Civility will go a long way toward addressing the ills of today’s communications. But there are problems that go deeper and are cause for more profound concern.
We are living in a time when people can choose where they get their information. Choice is good. Yet people are turning to media outlets that are cynically propagating falsehoods to advance an ideological agenda.
To an astonishing degree, people believe these falsehoods. They are drawn to them because they reinforce their pre-existing worldview.
The late Senator Daniel Patrick Moynihan liked to say, “Everyone is entitled to his own opinion, but not to his own facts.”
There was a time, not long ago, when we would differ on the interpretation of the facts. We would differ on the analysis. We would differ on prescriptions for our problems. But fundamentally we agreed on the facts.
That was then. Today, many feel entitled to their own facts when, in actuality, they are lies.
Many believe the president was not born in the United States. The evidence shows he was.
Many believe last year’s military training exercise, Operation Jade Helm, was preparation by the Obama administration for a military takeover of the country. Of course, it wasn’t.
Many buy into the preposterous and nasty assertions of a popular radio host and Internet entrepreneur who has claimed that some of the mass shootings – Newtown in 2012, San Bernardino in 2015 – were hoaxes, merely ruses to manipulate the public into embracing gun control and confiscation.
You might think the percentage of Americans who believe these things has to be small. It is not.
What has taken hold is an alternate reality, a virtual reality, where lies are accepted as truth and where conspiracy theories take root in the fertile soil of falsehoods.
Fact-checking by mainstream media organizations has no effect. We are objects of suspicion, accused of hiding facts. Seeing opportunity, politicians exploit these fabrications for their own ends, repeating them — or staying silent when they know full well they are untrue.
The late astronomer Carl Sagan used to say that “extraordinary claims require extraordinary evidence.” If you encounter extraordinary claims, ask for extraordinary evidence. There may be no evidence whatsoever.

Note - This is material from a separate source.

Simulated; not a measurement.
{"formula": "La3NiAg", "space_group": "C2/m", "property": "orbital make-up of the electronic states", "method": {"name": "r²SCAN, with Löwdin's projections of the states", "program": "our DFT code", "known_error": "In our tests on 61 crystals, our DFT code and VASP agreed within 0.05 eV on a centre and 1 point on a share nine times in ten, but another choice of orbitals often changes a share by 10 to 60% of itself, and typically moves a centre by 0.1 eV, or by 0.3 for an early metal's d and 0.7 for a metal's p."}, "notes": ["Our DFT code projects the states on free atoms' orbitals, made orthogonal by Löwdin's method, and our own script averages over energy, so counts and shares are approximate.", "A shell's centre is the mean energy of the middle 80% of its filled states, over all its element's atoms, and its marks are the means around their 10% and 90% points. Its count includes its share of the bonds, so a formally empty shell has one too.", "Energies are from the Fermi level, and states are counted down to −12 eV, or −17 for La 5d. A shell may have gaps between its marks, so its centre is a mean and needn't be a level. Weight in a distant band can pull a mark far out, and the centre too.", "Densities of states are of both spins, and are converged to about 5%, except beside narrow peaks and in dips. Those at the Fermi level are averaged over about 0.1 eV, so beside a steep edge they take in its tail.", "The rest of the states lies in shells that aren't named, such as most elements' outer s, or in no orbital, as between the atoms. Most metals' empty p shells aren't projected on, so their neighbours' counts and shares take in part of that weight.", "The d shell of La is wide enough to take in part of the neighbours' states, so its weight in the filled states and at the Fermi level can be too high.", "The f shell of La is empty in the free atom, so its count is mixed in from other states, and its weight in the filled states and at the Fermi level depends much on the projection."], "structure": {"cell": {"a": 12.104, "b": 5.227, "c": 9.814, "beta": 116.97}, "sites": [["La", "4i", 0.1197, 0, 0.432], ["La", "4i", 0.3497, 0, 0.8335], ["La", "4i", 0.371, 0, 0.215], ["Ni", "4i", 0.3997, 0, 0.5244], ["Ag", "4i", 0.0801, 0, 0.9344]], "relaxed_in": "r²SCAN", "starting_structure": "a calculated one from the Alexandria database"}, "values": {"filled_shells": {"La 5d": {"electrons_per_atom": 2.4, "centre_eV": -1.41, "lower_mark_eV": -3.5, "upper_mark_eV": -0.2}, "La 4f": {"electrons_per_atom": 0.2, "centre_eV": -1.28, "lower_mark_eV": -3.3, "upper_mark_eV": -0.2}, "Ni 3d": {"electrons_per_atom": 8.8, "centre_eV": -2.08, "lower_mark_eV": -2.6, "upper_mark_eV": -1.4}, "Ag 4d": {"electrons_per_atom": 9.7, "centre_eV": -4.99, "lower_mark_eV": -5.4, "upper_mark_eV": -4.5}}, "states_at_the_fermi_level_per_eV_per_atom": 0.99, "mean_states_per_eV_per_atom_in_ranges_from_the_fermi_level": {"−1.5 to 0 eV": 0.86, "−0.3 to 0 eV": 0.97, "0 to 0.3 eV": 0.83, "0 to 1.5 eV": 1.16}, "shares_at_the_fermi_level_percent": {"La 5d": 71, "La 4f": 7, "Ni 3d": 6, "Ag 4d": 1, "the rest": 15}, "states_at_the_fermi_level_per_eV_per_atom_of_its_element": {"La 5d": 1.17, "La 4f": 0.11, "Ni 3d": 0.3, "Ag 4d": 0.07}}, "ground_state": {"method": "r²SCAN", "program": "our DFT code", "energy_above_hull_meV_per_atom": 39, "magnetic_order": "none"}, "notes_on_the_results": {"notes": ["Within 1.5 eV of the Fermi level the density of states, per eV and atom and averaged over about 0.1 eV, is highest (1.96) at the upper end of that range. Within 1.5 eV of the Fermi level it is lowest (0.42) at −1.30 eV.", "The remaining notes are on the crystal's structure and ground state.", "The crystal's relaxation began in space group P-1 with 10 atoms in the primitive cell, and ended within 0.03 Å of the higher symmetry of space group C2/m."]}, "run_times": {"this_property": ["Our DFT code, r²SCAN single point with density of states (10 atoms, 192 k-points, 1,320-point k-mesh for the density of states): 73 s on 16 vCPUs (AMD EPYC)."]}}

Columnist Anne Applebaum of The Washington Post recently issued an ominous warning about this:
“If different versions of the truth appear in different online versions; if no one can agree upon what actually happened yesterday; if fake, manipulated or mendacious news websites are backed up by mobs of Internet trolls; then conspiracy theories, whether of the far left or the far right, will soon have the same weight as reality.”
It is now possible, Applebaum noted, to “live in a virtual reality” where lies “are acclaimed as the hidden truth.”
We must ask ourselves: How can we have a functioning democracy when we cannot agree on the most basic facts?
Every day when I walk into our newsroom, the first thing I see are the principles laid down for The Washington Post in the 1930s by a new owner. They begin like this: “The first mission of a newspaper is to tell the truth as nearly as the truth may be ascertained.”
This recognizes that truth can be elusive. But it also demands that we be strivers. It calls upon us all to strive to find the truth – and then to tell the truth.
Notably, it also recognizes that there is a truth. It is not solely a matter of opinion. It is not a matter of ideology. It does not necessarily conform to what we want to believe. It does not necessarily make us comfortable. It may, in fact, cause extreme discomfort.
* * *
Since November of last year, with the release of the Oscar-winning movie “Spotlight,” I – along with former colleagues at The Boston Globe – have come to be more widely known for an investigation of the Catholic Church that revealed a decades-long cover-up of sex abuse by priests within the Boston Archdiocese.
The scandal ultimately took on worldwide dimensions. Fourteen years later, the Catholic Church continues to answer for how it concealed grave wrongdoing on a massive scale and for the adequacy of its reforms.
That investigation began with the case of one priest who was accused of abusing as many as 80 children. The lawyer for the plaintiffs – the survivors of the priest’s abuse – said the cardinal and his lieutenants knew of his serial abuse and yet reassigned him from parish to parish without notifying anyone – not the parishioners, not the parish priest, not anyone in the community. The Church’s lawyers called those assertions irresponsible and baseless.
One of The Boston Globe’s columnists noted all that. And then she added that the truth might never be known because internal Church documents that could reveal it were under court seal, hidden from the public.
Our investigation began because we would not – could not — settle for the truth never being known. We sought to unearth the truth. And the result was a public good. An institution was held accountable. Children were made more safe.
Well after our first story was published in January, 2002, I received a letter from Father Thomas P. Doyle, who had waged a long and lonely battle within the Church on behalf of abuse victims.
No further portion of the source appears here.